Malia Grace of Graced Designs’ aim is to ‘make the world a more beautiful place, one project at a time’. Her love for interior design and decorating started early; she has always loved watching drab environments transform into life-giving spaces. She stumbled upon her interior design career and has been working on everything from large commercial remodels to sourcing finishes in smaller spaces ever since.
What types of interior projects do you work on?
I love a good challenge so I haven’t boxed myself into any specialized space or style. My projects range from large scale commercial remodels to sourcing finishes for a small restroom. One of my greatest joys in design is the creative challenge so I want to make sure I never lose that.
I get the most joy when my clients let me have freedom within their project. One of my recent residential projects was a complete overhaul on a Mediterranean style home. My client wanted everything besides their furniture a surprise. It was one of the most fun projects I have done to date.
A little preview into her Mediterranean-style home project.
What sets you apart from other interior designers that work on similar projects?

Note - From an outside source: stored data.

Relaxed crystal structures

RbAlO2 (I-42d), relaxed in r2SCAN+rVV10:
{"group": "I-42d", "cell": {"a": 5.586, "c": 7.824}, "sites": [["Al", "4a", 0, 0, 0], ["Rb", "4b", 0, 0, 0.5], ["O", "8d", 0.0731, 0.25, 0.125]]}

TlAlO2 (I-42d), relaxed in r2SCAN+rVV10:
{"group": "I-42d", "cell": {"a": 5.52, "c": 7.853}, "sites": [["Al", "4a", 0, 0, 0], ["Tl", "4b", 0, 0, 0.5], ["O", "8d", 0.083, 0.25, 0.125]]}

Relaxed structures: TiGeSi

Biaxial strain was applied to TiGeSi in the (001) plane. Positive strain is tensile. Indices refer to the conventional cell of the ordered crystal (F222). The atoms and the rest of the lattice relaxed, so that the only stress is the imposed one.

TiGeSi (F222), -1% biaxial strain in the (001) plane, relaxed in PBEsol (VASP):
{"group": "F222", "cell": {"a": 4.828, "b": 8.279, "c": 8.65}, "sites": [["Ge", "8f", 0, 0.1652, 0], ["Si", "8i", 0.25, 0.0842, 0.25], ["Ti", "4b", 0, 0, 0.5], ["Ti", "4d", 0.25, 0.25, 0.75]]}

TiGeSi (F222), -0.5% biaxial strain in the (001) plane, relaxed in PBEsol (VASP):
{"group": "F222", "cell": {"a": 4.853, "b": 8.321, "c": 8.634}, "sites": [["Ge", "8f", 0, 0.1654, 0], ["Si", "8i", 0.25, 0.0837, 0.25], ["Ti", "4b", 0, 0, 0.5], ["Ti", "4d", 0.25, 0.25, 0.75]]}

TiGeSi (F222), +0.5% biaxial strain in the (001) plane, relaxed in PBEsol (VASP):
{"group": "F222", "cell": {"a": 4.901, "b": 8.405, "c": 8.601}, "sites": [["Ge", "8f", 0, 0.166, 0], ["Si", "8i", 0.25, 0.0827, 0.25], ["Ti", "4b", 0, 0, 0.5], ["Ti", "4d", 0.25, 0.25, 0.75]]}

TiGeSi (F222), +1% biaxial strain in the (001) plane, relaxed in PBEsol (VASP):
{"group": "F222", "cell": {"a": 4.926, "b": 8.446, "c": 8.587}, "sites": [["Ge", "8f", 0, 0.1663, 0], ["Si", "8i", 0.25, 0.0822, 0.25], ["Ti", "4b", 0, 0, 0.5], ["Ti", "4d", 0.25, 0.25, 0.75]]}

TiGeSi (F222), +1% biaxial strain in the (001) plane, other dimensions held, relaxed in PBEsol (VASP):
{"group": "F222", "cell": {"a": 4.926, "b": 8.446, "c": 8.617}, "sites": [["Ge", "8f", 0, 0.1662, 0], ["Si", "8i", 0.25, 0.0824, 0.25], ["Ti", "4b", 0, 0, 0.5], ["Ti", "4d", 0.25, 0.25, 0.75]]}

Relaxed point defects in BaAg (Pnma)

Each is one defect in a periodic cell, named by the atoms that it adds and removes. Nearby atoms may have rearranged, and its site needn't be the most stable one. Unless it was free, the lattice is the bulk crystal's, which may come from another functional.

One Ba vacancy (Ag24Ba23), relaxed in r2SCAN:
47
Lattice="-8.7487 0 6.642 -17.4975 0 0 -17.4975 -14.9272 13.284" pbc="T T T"
Ag -17.848 -1.255 2.607
Ag -9.046 -1.264 2.562
Ag -17.207 -3.719 4.072
Ag -8.456 -3.713 4.091
Ba -14.728 -1.157 4.063
Ba -6.026 -1.15 4.289
Ba -19.086 -6.22 5.779
Ba -10.33 -6.22 5.792
Ba -19.091 -1.226 5.772
Ba -10.263 -1.157 5.834
Ag -21.593 -3.729 5.896
Ag -12.828 -3.689 5.879
Ag -13.409 -1.22 7.344
Ag -22.16 -6.22 7.398
Ag -13.398 -6.22 7.371
Ag -22.083 -1.275 7.398
Ba -24.653 -3.748 7.527
Ba -15.887 -3.703 7.509
Ba -29.048 -8.733 9.094
Ba -20.28 -8.713 9.12
Ba -29.048 -3.706 9.094
Ba -20.28 -3.726 9.12
Ag -26.531 -6.22 9.228
Ag -17.758 -6.22 9.245
Ba -23.477 -11.282 10.705
Ag -25.956 -8.721 10.714
Ag -17.205 -8.726 10.733
Ba -23.47 -6.22 10.843
Ba -14.7 -6.22 10.836
Ba -14.775 -11.289 10.931
Ba -27.839 -11.213 12.414
Ag -21.574 -13.683 12.495
Ba -19.012 -11.282 12.476
Ag -21.577 -8.75 12.521
Ag -30.342 -8.711 12.538
Ag -30.349 -13.683 12.611
Ag -30.832 -11.164 14.04
Ag -22.158 -11.22 13.986
Ba -24.645 -13.683 14.086
Ba -33.401 -8.692 14.169
Ba -24.636 -8.737 14.151
Ba -29.051 -13.683 15.74
Ba -37.848 -13.683 15.782
Ag -26.543 -11.175 15.846
Ag -35.346 -11.185 15.891
Ag -26.031 -13.683 17.153
Ag -34.761 -13.683 17.263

There are a few things I do a bit differently from most designers but one that definitely stands out: I have a deep love for the outdoors and I make it my goal in every project to bring elements of the outdoors to the indoors. I always incorporate plants, live preferably, in every space. My biggest example of this was Reedley Executive Center, a historic building in downtown Reedley, California. We used three remarkably large planter boxes in the reception space to divide the seating area from the walkway. I also created what I called “waterfall plant walls” which was shelving on our walls with pathos plants covering the pots and shelving, resulting in a green ‘waterfall’ effect. I believe live greenery is one of the best ways to bring life to a space.
The finished space: Reedly Space Center. Photo credit: David J Orozco
Well, at SketchUp we love our plants — they cover our entire office — so we agree that they liven up a space!
What are some challenges you come across in your line of work?
One of the most difficult challenges for me is managing stress during projects. There is a misconception that interior design is 100% fun and play. I find that design is actually 10% fun, 40% boring, and 50% stress. I have had to focus a lot of my time this year into learning how to handle stressful situations on a daily basis.
What are some design tips you can give readers either just getting started, or trying to streamline their design process?
Don’t make it complicated. Simplify your design process. The simpler you make it for yourself, the happier you and your client will be.
How does SketchUp support your 2D and 3D design work?
One of the key ways I love to use SketchUp is for space planning. It is one of the easiest and quickest programs for drawing up a room in 2D and then pulling it up in 3D. This year I really started to love the 3D side of SketchUp. I’ve grown to really love 3D modeling in SketchUp because it helps me to visualize and present my ideas to my clients. They have a better understanding of what their space will be like. Getting client buy-in for furniture isn’t too difficult, but once you begin construction designs, clients can easily miss your vision. This year I used 3D for a complete remodel on a bakery, a large built-in unit for a client’s home office, a fireplace remodel with 21’ tall add tapered hood, and a home remodel with an entirely new floor plan.
I couldn’t have gotten my clients on board with my vision for the spaces without the help of SketchUp!
I love the simplicity of SketchUp. While I was getting my bachelor’s degree in interior design, I was trained with a less intuitive program which meant I spent a whole year learning how to draw the outline of a room. It was frustrating and overly complicated. I much prefer the simplicity of SketchUp because I can get things done a lot faster.
Yumm...we are craving cupcakes all of a sudden!
What is your SketchUp workflow?
When space planning, I always start with the walls in my rooms, then add any built-in furniture, doors, and windows. After that, I drop my furniture in. If any of my spaces need to be pulled up in 3D I always make a copy of the floor plan and pull up my plans. I also use SketchUp for custom cabinets. When modeling these, I always start with the outline and make my way inward.
Do you use any extensions?
It’s not an extension, but I love LayOut. The ease of the “sending my models” to LayOut for a professional, uniform, and to-scale printable version of my plans is exactly what I need for my business.
Utilizing LayOut to help showoff designs in a professional (and uniform) 2D version.
Favorite SketchUp command?
My favorite SketchUp command is ‘L’ for the ‘Line’ tool. Every single one of my designs starts with a single line, and that line takes shape into a beautiful space.